### Aim of the task
Only the lines that contain the string "PBEsol" belong in the answer; pull them from the records.

### Records from a data source
┌──

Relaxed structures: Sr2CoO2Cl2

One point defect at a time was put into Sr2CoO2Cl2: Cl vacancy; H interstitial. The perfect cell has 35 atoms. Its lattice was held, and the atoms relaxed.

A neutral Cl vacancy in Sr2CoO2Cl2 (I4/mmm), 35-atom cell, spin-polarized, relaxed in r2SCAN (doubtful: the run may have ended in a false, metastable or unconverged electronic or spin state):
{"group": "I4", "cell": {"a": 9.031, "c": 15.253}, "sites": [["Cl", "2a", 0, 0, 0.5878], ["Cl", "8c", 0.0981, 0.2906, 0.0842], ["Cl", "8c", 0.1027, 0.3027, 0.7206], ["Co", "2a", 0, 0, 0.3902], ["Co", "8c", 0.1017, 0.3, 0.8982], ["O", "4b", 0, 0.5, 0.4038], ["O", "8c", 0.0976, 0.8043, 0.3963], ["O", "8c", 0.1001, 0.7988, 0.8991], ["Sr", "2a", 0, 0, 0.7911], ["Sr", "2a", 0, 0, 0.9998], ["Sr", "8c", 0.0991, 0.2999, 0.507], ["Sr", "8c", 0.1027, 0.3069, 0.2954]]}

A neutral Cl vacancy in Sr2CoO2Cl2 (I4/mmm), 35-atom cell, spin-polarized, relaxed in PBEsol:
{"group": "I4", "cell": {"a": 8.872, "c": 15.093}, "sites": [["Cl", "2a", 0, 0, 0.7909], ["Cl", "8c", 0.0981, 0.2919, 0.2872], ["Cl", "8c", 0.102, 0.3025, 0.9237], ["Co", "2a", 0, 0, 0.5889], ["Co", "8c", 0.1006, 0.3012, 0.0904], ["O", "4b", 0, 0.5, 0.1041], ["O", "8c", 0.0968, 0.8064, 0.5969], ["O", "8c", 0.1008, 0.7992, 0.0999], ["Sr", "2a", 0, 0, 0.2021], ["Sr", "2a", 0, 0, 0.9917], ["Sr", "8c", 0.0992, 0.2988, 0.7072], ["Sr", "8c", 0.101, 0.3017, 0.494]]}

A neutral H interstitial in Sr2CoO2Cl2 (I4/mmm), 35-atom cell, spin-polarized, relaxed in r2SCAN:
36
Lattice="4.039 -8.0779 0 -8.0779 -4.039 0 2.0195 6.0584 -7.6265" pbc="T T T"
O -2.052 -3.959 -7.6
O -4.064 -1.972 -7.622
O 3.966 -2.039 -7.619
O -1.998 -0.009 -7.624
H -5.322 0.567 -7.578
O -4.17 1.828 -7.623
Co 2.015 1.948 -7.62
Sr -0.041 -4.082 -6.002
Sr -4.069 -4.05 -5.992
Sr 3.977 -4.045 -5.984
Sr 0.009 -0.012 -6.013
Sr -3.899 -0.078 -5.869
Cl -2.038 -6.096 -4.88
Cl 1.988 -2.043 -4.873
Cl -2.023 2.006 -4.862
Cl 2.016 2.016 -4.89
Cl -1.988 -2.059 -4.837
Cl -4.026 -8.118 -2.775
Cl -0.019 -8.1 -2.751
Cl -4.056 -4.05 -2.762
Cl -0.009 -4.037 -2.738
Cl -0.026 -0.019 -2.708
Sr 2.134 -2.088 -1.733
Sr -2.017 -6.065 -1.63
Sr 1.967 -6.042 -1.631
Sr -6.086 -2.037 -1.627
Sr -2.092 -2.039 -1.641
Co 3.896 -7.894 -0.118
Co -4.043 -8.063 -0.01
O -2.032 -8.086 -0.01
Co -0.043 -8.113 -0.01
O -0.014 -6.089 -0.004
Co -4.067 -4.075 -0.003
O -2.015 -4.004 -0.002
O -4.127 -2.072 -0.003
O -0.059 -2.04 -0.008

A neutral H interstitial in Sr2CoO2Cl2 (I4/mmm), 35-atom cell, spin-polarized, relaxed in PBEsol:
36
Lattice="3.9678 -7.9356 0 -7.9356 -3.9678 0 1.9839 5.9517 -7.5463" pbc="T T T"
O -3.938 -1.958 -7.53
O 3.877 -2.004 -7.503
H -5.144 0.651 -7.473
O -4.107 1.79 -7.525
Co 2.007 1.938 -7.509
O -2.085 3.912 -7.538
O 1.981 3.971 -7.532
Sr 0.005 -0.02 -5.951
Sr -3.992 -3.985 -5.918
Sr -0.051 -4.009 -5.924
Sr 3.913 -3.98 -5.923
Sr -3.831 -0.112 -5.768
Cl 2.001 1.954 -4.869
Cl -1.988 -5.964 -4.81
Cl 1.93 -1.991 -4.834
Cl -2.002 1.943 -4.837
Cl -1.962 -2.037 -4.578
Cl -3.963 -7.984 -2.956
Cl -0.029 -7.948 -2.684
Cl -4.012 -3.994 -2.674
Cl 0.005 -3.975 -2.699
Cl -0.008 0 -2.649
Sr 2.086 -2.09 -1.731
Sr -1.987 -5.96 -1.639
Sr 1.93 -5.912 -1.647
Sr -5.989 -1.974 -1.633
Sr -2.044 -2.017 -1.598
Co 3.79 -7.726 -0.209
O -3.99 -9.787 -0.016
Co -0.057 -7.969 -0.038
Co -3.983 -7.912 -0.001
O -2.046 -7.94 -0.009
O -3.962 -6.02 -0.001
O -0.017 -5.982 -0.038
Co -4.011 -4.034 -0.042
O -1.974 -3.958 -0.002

└──

### Task response
A neutral Cl vacancy in Sr2CoO2Cl2 (I4/mmm), 35-atom cell, spin-polarized, relaxed in PBEsol:
A neutral H interstitial in Sr2CoO2Cl2 (I4/mmm), 35-atom cell, spin-polarized, relaxed in PBEsol:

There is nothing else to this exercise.